- Work required -
Using the page text on Excel toolbars, explain in one or two sentences how checking a tool bar under the "Toolbars" tab helps when you can't find the button you're looking for.

28 January 2006 by Ross McLean
Microsoft hold the average user has 4 or more toolbars displayed at any one time. This represents quite a lot of the screen “real-estate”. This is especially pertinent with the advent of “wide screen” type set ups popular on many laptops. A colleague of mine has about 25 rows on display, that’s on a 17″ screen! (well, “wide screen”).
I believe is that many uses pull up a menu bars and end up keeping the whole thing, for just a few of the buttons. But its easy to streamline your toolbars in excel.
Position your mouse somewhere on a toolbar (it’s best if you go for a place where there are no buttons). Right clicking will bring up a context menu, at the very bottom of which is a “Customise” option Click it!
Next click the “Commands” tab, from here you can pick all of you favourite buttons, and simply drag them all on to ONE tool bar. Better than that, you can even drag them on to the Menu bar (which it’s self is a toolbar).
If you can’t find the button you’re looking for, try clicking on the “Toolbars” tab, then checking the tool bar which holds the button you’re after. This displays the toolbar, and you can now drag and drop the button direct from the toolbars on the screen.
Now that’s better, I’ve got my screen back!!!!
Tags: MS, Tips, UI
Categories: General •
No Comments »
15 December 2005 by Ross McLean
This is interesting! mostly I don’t agree with it.
Office 12 is an upgrade I wouldn’t mind paying for, that is, assuming that work didn’t let us get free copies. Those are big words for me, considering my “I Hate Microsoft” series of blog entries. I can imagine making documents faster with Office 12, or at least I can imagine making better looking documents in the same amount of time. Excel, which has been less functional for me than the spreadsheet program I used on my Apple IIe, looks like it will be come a useful tool for data analysis.

- Given information -

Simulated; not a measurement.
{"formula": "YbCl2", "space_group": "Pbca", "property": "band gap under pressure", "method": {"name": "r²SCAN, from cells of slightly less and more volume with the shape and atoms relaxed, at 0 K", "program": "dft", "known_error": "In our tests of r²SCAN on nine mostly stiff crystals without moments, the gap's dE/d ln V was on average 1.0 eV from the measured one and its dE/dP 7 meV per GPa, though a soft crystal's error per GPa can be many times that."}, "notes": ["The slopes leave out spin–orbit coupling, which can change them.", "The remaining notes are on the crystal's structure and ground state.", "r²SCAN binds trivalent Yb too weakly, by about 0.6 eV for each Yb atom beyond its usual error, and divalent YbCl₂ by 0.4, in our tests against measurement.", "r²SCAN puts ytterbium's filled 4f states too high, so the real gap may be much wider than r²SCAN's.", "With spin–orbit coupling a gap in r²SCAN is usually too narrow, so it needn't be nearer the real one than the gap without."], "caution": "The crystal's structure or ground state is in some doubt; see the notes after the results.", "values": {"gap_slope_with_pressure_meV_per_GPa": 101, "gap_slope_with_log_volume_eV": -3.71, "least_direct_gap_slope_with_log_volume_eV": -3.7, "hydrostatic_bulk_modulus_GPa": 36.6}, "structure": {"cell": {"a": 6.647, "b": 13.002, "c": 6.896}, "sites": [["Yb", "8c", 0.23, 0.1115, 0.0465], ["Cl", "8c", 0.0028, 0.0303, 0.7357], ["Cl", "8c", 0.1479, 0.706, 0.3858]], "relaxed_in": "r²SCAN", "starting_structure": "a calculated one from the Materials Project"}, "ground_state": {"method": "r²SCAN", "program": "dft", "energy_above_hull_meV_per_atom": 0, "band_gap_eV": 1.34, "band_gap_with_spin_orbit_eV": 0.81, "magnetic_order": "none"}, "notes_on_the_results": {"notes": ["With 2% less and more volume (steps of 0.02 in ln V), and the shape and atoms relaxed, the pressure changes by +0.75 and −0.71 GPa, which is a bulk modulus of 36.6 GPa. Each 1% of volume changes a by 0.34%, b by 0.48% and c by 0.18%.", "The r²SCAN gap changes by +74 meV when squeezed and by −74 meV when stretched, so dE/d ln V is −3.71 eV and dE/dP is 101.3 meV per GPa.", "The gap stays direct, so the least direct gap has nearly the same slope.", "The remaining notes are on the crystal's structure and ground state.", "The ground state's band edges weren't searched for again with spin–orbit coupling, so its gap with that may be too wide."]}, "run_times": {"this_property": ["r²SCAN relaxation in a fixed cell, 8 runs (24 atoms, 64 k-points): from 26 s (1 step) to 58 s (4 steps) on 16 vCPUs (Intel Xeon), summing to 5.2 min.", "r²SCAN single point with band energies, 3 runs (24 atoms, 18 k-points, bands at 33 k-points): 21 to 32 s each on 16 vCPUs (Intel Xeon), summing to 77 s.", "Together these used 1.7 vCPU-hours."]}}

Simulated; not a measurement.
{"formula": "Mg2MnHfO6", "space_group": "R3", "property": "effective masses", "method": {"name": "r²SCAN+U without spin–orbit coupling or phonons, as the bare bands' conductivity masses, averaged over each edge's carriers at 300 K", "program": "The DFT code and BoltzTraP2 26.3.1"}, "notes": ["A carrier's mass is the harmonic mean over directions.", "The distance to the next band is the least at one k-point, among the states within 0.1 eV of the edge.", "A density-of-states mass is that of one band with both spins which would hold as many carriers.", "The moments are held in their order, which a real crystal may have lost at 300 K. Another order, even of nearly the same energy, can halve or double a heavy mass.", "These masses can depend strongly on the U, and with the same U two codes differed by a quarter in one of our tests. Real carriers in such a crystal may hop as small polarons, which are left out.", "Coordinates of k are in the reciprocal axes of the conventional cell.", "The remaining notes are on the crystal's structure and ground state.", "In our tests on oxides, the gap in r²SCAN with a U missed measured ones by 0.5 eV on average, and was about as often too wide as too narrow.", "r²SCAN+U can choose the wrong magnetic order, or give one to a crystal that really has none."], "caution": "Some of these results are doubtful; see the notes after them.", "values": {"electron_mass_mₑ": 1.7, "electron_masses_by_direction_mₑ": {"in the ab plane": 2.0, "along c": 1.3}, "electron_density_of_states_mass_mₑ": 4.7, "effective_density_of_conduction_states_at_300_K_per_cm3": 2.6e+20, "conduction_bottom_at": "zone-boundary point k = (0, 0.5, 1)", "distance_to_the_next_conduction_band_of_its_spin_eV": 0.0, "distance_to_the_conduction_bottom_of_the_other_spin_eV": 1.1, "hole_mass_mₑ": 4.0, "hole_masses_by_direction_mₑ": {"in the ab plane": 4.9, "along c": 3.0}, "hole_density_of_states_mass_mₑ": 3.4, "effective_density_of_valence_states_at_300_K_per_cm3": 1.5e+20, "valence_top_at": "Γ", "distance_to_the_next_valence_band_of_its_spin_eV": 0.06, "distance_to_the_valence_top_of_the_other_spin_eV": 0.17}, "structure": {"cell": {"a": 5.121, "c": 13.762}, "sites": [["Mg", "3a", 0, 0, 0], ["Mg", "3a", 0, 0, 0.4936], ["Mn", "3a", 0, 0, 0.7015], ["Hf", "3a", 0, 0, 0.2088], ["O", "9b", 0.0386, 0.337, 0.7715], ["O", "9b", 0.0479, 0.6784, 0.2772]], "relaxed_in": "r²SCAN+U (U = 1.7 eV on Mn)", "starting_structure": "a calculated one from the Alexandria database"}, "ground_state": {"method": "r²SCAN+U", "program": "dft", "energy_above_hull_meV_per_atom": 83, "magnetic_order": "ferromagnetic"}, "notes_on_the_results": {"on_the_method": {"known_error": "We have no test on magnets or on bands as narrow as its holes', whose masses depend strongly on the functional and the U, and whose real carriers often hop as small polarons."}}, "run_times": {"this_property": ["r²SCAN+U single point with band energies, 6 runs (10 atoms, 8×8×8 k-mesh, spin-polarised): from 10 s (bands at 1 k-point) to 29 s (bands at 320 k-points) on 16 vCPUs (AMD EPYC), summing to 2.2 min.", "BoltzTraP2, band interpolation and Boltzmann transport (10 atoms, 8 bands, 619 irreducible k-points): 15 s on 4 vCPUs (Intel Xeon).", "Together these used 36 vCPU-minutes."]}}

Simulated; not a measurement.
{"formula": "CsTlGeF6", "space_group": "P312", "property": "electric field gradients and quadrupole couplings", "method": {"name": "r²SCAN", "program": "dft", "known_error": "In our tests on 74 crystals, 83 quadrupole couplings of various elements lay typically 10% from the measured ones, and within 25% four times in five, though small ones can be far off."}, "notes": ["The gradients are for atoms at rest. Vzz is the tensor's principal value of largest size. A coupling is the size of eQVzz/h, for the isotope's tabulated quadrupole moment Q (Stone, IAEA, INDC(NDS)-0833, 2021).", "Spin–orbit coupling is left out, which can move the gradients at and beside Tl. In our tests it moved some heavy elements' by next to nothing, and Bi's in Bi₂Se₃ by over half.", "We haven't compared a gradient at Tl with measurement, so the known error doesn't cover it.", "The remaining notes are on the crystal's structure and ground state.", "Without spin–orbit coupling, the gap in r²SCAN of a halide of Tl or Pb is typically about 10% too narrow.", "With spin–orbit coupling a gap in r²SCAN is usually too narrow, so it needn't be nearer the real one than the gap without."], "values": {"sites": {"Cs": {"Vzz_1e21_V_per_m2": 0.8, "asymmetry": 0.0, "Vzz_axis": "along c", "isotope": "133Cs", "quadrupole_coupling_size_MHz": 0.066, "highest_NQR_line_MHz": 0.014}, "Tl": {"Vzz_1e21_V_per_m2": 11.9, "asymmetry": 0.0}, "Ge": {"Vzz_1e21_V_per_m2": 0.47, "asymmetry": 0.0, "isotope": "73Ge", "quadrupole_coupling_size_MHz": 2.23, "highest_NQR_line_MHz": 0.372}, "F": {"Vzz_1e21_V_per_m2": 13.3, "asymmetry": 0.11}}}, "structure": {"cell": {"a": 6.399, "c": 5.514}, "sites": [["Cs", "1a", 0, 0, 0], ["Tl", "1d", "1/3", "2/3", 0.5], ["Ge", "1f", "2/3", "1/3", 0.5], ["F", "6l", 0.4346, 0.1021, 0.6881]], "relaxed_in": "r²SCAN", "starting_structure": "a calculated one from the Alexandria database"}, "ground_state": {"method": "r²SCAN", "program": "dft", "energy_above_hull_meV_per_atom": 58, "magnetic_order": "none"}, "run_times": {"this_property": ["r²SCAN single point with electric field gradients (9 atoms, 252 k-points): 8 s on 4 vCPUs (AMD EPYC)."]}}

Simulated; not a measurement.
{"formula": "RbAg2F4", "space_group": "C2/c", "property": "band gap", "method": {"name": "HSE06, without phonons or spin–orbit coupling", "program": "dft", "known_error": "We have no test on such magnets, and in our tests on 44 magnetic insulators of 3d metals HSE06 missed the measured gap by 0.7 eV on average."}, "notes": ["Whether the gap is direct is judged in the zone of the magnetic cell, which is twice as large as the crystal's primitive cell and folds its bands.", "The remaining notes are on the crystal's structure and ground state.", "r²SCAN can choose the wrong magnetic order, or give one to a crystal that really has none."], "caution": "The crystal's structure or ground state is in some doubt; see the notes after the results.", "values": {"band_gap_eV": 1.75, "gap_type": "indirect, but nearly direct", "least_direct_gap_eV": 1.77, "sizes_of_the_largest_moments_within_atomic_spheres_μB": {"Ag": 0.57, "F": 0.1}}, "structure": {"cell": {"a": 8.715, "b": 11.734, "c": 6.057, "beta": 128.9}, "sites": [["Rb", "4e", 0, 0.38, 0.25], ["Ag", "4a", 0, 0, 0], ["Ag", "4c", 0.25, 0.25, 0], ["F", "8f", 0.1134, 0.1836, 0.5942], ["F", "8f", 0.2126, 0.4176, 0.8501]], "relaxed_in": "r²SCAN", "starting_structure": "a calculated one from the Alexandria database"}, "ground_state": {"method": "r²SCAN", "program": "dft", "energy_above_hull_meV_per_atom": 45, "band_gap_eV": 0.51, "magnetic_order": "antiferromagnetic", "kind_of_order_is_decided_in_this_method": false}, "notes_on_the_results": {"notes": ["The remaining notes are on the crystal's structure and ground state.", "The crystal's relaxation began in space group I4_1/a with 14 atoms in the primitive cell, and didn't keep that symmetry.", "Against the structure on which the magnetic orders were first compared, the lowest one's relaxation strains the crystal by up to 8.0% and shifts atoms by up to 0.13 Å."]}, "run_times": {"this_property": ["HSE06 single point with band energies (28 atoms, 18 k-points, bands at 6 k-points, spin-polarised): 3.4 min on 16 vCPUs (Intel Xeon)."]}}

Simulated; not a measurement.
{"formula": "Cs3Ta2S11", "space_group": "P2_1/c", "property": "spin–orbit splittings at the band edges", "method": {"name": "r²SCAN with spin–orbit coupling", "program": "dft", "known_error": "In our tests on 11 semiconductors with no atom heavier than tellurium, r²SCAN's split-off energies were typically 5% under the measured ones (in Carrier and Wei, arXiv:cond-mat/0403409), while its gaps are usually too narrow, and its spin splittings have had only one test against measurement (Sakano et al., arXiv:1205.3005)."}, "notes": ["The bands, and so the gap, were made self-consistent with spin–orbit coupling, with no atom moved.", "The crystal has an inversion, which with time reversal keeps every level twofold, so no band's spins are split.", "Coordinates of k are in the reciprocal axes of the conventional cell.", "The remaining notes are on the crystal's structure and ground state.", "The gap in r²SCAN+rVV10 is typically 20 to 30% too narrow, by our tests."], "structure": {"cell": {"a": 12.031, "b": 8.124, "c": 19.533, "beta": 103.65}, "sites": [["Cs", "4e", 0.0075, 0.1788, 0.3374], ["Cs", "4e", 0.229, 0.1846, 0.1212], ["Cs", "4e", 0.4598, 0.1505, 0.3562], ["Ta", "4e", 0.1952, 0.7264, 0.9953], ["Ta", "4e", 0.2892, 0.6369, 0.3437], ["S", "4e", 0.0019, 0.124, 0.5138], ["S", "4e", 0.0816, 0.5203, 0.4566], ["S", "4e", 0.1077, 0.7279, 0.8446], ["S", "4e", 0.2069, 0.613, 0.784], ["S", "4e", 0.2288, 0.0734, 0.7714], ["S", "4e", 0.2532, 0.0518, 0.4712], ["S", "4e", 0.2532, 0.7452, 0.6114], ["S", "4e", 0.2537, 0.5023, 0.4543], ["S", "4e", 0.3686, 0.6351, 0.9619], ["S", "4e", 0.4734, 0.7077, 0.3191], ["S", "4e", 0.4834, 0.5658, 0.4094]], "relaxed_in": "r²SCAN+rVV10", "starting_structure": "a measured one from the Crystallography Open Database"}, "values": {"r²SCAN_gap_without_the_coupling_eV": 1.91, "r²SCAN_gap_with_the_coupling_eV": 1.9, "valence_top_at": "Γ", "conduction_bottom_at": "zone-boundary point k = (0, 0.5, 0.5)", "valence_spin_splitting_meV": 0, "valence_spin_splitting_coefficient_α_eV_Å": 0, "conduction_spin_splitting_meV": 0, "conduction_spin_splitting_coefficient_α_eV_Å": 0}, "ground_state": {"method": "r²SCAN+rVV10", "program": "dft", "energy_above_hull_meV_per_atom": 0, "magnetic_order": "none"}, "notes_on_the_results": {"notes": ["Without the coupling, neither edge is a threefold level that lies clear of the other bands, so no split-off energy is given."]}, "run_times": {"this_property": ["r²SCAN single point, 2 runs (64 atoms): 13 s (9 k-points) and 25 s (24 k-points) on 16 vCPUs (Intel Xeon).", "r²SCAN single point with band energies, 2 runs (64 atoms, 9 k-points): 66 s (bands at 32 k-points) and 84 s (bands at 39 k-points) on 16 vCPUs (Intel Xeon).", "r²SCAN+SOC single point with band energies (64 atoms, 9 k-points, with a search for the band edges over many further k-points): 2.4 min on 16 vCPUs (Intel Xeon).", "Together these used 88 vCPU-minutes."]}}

- Task solution -
Checking the tool bar that holds the button displays that toolbar on the screen. You can then drag and drop the button directly from it.